As for UKIP, they should enjoy their triumph. They didn’t win, but they scored their
best by-election result to date.
It isn’t quite as great a triumph as Nigel Farage is trumpeting. At a time when both governing parties
are hugely unpopular, this party of protest failed to wrest a seat from them. It was a viable party of protest in
Eastleigh but it couldn’t persuade enough voters that it might also be a viable
party of parliament. In their
heyday, the Social Democratic Party – a party of protest which sought to
extract voters from the Labour Party in much the same way as UKIP does from the
Tories – managed to pull off extraordinary by-election victories in both
Conservative and Labour seats.
They did it when the governing Tories were pursuing unpopular economic
measures. And they never managed
to translate their extraordinary by-election success into general election
success, descending into third party misery each time.

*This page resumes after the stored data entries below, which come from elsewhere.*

Crystal	Space group	Case	Theory	Remark	Result	experimental value
ZrAuCd2	P4/mmm	-	PBEsol	-	density of states within about 0.2 eV of the Fermi energy 0.815 states/eV per atom; average vF 4.370 10⁵ m/s	-
ScAs3Se6	R3m	-	mBEEF	-	hole effective mass mh* harmonically averaged over directions 0.624 m_e	-
Cs₃TlF₄	R3m, no. 160	under biaxial strain of -1% in the (0001) plane	PET-MAD-S 1.6 (machine-learned potential)	-	volume 26.1 A^3/atom	-
Ba₂CaSnSe₃S	Pm, no. 6	-	optB88-vdW	-	lowest ω_opt(Γ) (< 0 if imaginary) 46.51 cm^-1	-
FeNi₂Te₃	R-3c, no. 167	-	PBEsol	-	density of states within about 0.4 eV of the Fermi energy 0.759 states/eV per atom; DOS spin polarization near EF -3.77 %; isotropic shear modulus μ (Hill approximation) 52.27 GPa; E_VRH 135.7 GPa; maximum phonon frequency at Γ (simulation cell) 236.2 cm^-1; maximum spin magnetic moment on a single atom 0.557 μ_B	-
Zr6CO5	P4/mmm	-	TM	-	volume 12.9 A^3/atom	-
Na₄ZnAs₂	R-3m, no. 166	under biaxial strain of -2.4% in the (0001) plane	r2SCAN0	-	computed Eg 2.11 eV	-
Al₂S₃	I4₁md, no. 109	-	r2SCAN	without LO-TO splitting	highest-frequency Γ mode without LO–TO splitting 542 cm^-1	-
RbSnInBr₂Cl₄	C2, no. 5	-	HSE06	doubtful: the cell and its end members may not have kept one structure	formation energy referenced to the P312 phases of RbSnInCl₆ and RbSnInBr₆ -0.139 meV/atom	-
Zn2Cd3SSe4	Imm2	+1.5% biaxial strain in the (001) plane, other dimensions held	HSE06	-	lowest ω_opt(Γ) (< 0 if imaginary) 41.91 cm^-1	-
MgZn₂O₃	I-4m2, no. 119	at a pressure of 15 GPa	PBEsol	-	computed Eg 1.62 eV	MgZn2O3 (alloy, P63mc): band gap = 3.99 eV (film, optical transmission)
CrCu₂Pd	P4/mmm, no. 123	in the CrPt₂Pd lattice	MACE-MPA-0 (machine-learned potential)	without LO-TO splitting	highest-frequency Γ mode without LO–TO splitting 188 cm^-1	-
MgAlIn₂	I-4m2, no. 119	-	MACE-MPA-0 (machine-learned potential)	-	second-order elastic constant C44 7.65 GPa; Poisson's ratio (Voigt–Reuss–Hill average) 0.401; isotropic aggregate VP 3.330 km s⁻¹; transverse wave speed cT in a polycrystalline solid 1.353 km s⁻¹; Debye temperature from elastic constants 160.6 K	-
In4Al2P3Sb3	P3m1	-	r2SCAN	-	formation energy -0.30 eV per atom	-
Sr₂Au	Fm-3m, no. 225	-	LDA	without LO-TO splitting	highest-frequency Γ mode without LO–TO splitting 128 cm^-1	-
Cd₃MnSe₄	R3m, no. 160	-	LDA	not the ground state	maximum spin magnetic moment on a single atom 4.689 μ_B	-
Sr2Ir2AlSi	P4mm	-3% biaxial strain in the (001) plane	PBEsol	-	volume 22.5 A^3/atom	-
TiV₂CN₂	P3m1, no. 156	in the TiW₂CN₂ lattice	r2SCAN	-	mean nearest-neighbor separation 2.140 Å; V-site bond length averaged over the 6 nearest neighbours 2.143 Å	-
TiSi₄C₅	P3m1, no. 156	-	PET-MAD-S 1.6 (machine-learned potential)	-	volume 10.9 A^3/atom	-
MgY2Au	P4/mmm	-	PBEsol	-	bulk modulus K 59 GPa	-
alpha-MoCl₃	-	-	r2SCAN+rVV10	-	unit-cell edge length a 6.097 Å; b lattice parameter 9.937 Å; cell length c 6.308 Å; theoretical density 3.705 g/cc; mean nearest-neighbor separation 2.422 Å; lattice parameter β (conventional cell) 108.4 °	a = 6.112, b = 9.782, c = 6.315 Å (300 K, powder X-ray diffraction, on the paper's own axes), density = 3.74 g/cm³ (α)
MnCo₂Sn₃	Cmmm, no. 65	under biaxial strain of +2% in the (100) plane	PBEsol+DMFT	-	largest lasting magnetic moment of any d shell in the paramagnetic regime 3.033 μ_B; maximum short-time (τ = 0) d-shell moment 3.274 μ_B	-
AlAs	-	under biaxial strain of +1.5% in the (110) plane	HISS	-	computed Eg 2.28 eV	unstrained AlAs (F-43m): band gap = 2.16 eV (approximate)
Zn5OSe4	I-4m2	-	HSE06	-	lowest ω_opt(Γ) (< 0 if imaginary) 50.46 cm^-1	-
LaBiO₂Se	P2₁/m, no. 11	uniaxial strain ∥ [001]: -1.5%	r2SCAN	-	unit-cell edge length a 6.859 Å; b lattice parameter 4.128 Å; cell length c 7.761 Å; theoretical density 7.217 g/cc; mean nearest-neighbor separation 2.463 Å; shortest La nearest-neighbour distance 2.384 Å	-
SrBi₂O₄	R-3m, no. 166	uniaxial strain ∥ [11-20]: +4.5%	rVV10	-	cell length c 29.39 Å; theoretical density 6.830 g/cc; mean nearest-neighbor separation 2.193 Å; shortest Sr nearest-neighbour distance 2.543 Å; longest Sr bond length in the first coordination shell 2.608 Å; average strain perpendicular to the loading direction -2.120 %	unstrained SrBi2O4 (C2/m): density = 7.392 g/cm³ (from XRD lattice parameters)
Cu₂Se	P4₃2₁2, no. 96	in the Cu₂S lattice	HSE06	-	computed lowest direct bandgap 1.741 eV	unstrained Cu2Se (α, Fm-3m): band gap = 1.25 eV
Hf₃ZrSb₂	C2/m, no. 12	-	HSE06	-	computed Eg 0.00 eV	-
GaY2BP4	Pm	on the lattice of GaIn2BP4	PBEsol	doubtful: this method may have relaxed the cell to another structure than the given one	lowest ω_opt(Γ) (< 0 if imaginary) 43.53 cm^-1	-
TaW₃N₄	Amm2, no. 38	-	HSE03+SOC	-	computed Eg 0.00 eV	-
6H-SiC	P6₃mc, no. 186	under biaxial strain of +2% in the (11-20) plane	r2SCAN	-	strain component in the direction normal to (11-20) -0.532 %	-
MgAuCu₂	I-4m2, no. 119	-	EAM (force field)	-	second-order elastic constant C11 125.0 GPa; second-order elastic constant C12 136.8 GPa; second-order elastic constant C13 106.0 GPa; second-order elastic constant C33 153.9 GPa; second-order elastic constant C44 37.71 GPa	-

Computed values

| crystal | symmetry | case | method | remark | result | lab value |
|---|---|---|---|---|---|---|
| Zn3Pt2Mg | P6/mmm | - | PBEsol | - | volume 15.9 A^3/atom | - |
| Co4ZrHf | F-43m | - | TM | - | density of electronic states g(E) within roughly 0.2 eV on either side of the Fermi level 1.306 states/eV per atom | - |
| Co6MoTa | P4/mmm | - | EAM (force field) | - | elastic modulus C44 111.6 GPa; Poisson's ratio (Hill) 0.366; speed of sound (longitudinal, polycrystalline) 4.938 km s⁻¹; S-wave velocity of the polycrystalline material 2.271 km s⁻¹; θ_D from the mean sound velocity 330.1 K | - |
| MoVHf6Si4 | C2/m | - | MS0 | - | ΔH_f -0.38 eV per atom | - |
| Cd5Se3Te2 | R3m | -1.5% uniaxial strain along [0001] | r2SCAN | - | ΔE vs. the undeformed cell 1.205 meV atom⁻¹; uniaxial normal stress (compression negative) -0.815 GPa | - |
| GaNaSeTe | I212121 | - | PBEsol | without LO-TO splitting | highest phonon wavenumber at q = 0 (without LO–TO splitting) 243 1/cm | - |
| Mg2Si3 | Pnnm | - | PBEsol | - | ΔH_f 0.23 eV per atom | - |
| VWNbC3 | Imm2 | - | PET-OMat-S (machine-learned potential) | - | ΔH_f -0.25 eV per atom | - |
| BaSr3Zn4In4 | Pm | - | r2SCAN | - | volume 27.4 A^3/atom | - |
| AlSc3 | I4/mmm | - | r2SCAN | - | ΔH_f -0.23 eV per atom | - |
| CrNiF6 | R-3 | - | PBEsol0 | - | calculated E_gap 3.32 eV | - |
| Sn2SrSb2 | C2/m | - | PET-OMAD-S (machine-learned potential) | - | volume 31.5 A^3/atom | - |
| In2Sb2TeS3Se2 | Pm | - | r2SCAN+D3(BJ) | - | ΔH_f -0.35 eV per atom | - |
| body-centered tetragonal zinc(II) oxide | - | - | HISS+SOC | - | calculated direct band gap 3.405 eV | ZnO (P63mc): band gap 3.2 eV (300 K) |
| SiSn | Imm2 | - | LDA | - | calculated E_gap 0.00 eV | - |
| AlInMn4 | Cmmm | - | PET-OMat-S (machine-learned potential) | - | lowest zone-center optical phonon frequency (negative if imaginary) 148.2 1/cm | - |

UKIP’s achievement is less than the old SDP. If they can’t win a seat like Eastleigh
in a by-election when protest votes account for a higher than usual proportion
of the electorate, then they won’t win anything in a general election. UKIP may be pleased at their relative
success, but it is still far short of promising them anything further.
Eastleigh has produced a victor, whatever the gloom that the
national pundits may be pronouncing for all parties. That victor, to the dismay of the Conservatives, is their
coalition partner. It will keep
the coalition going, but it offers no hope to the major governing party.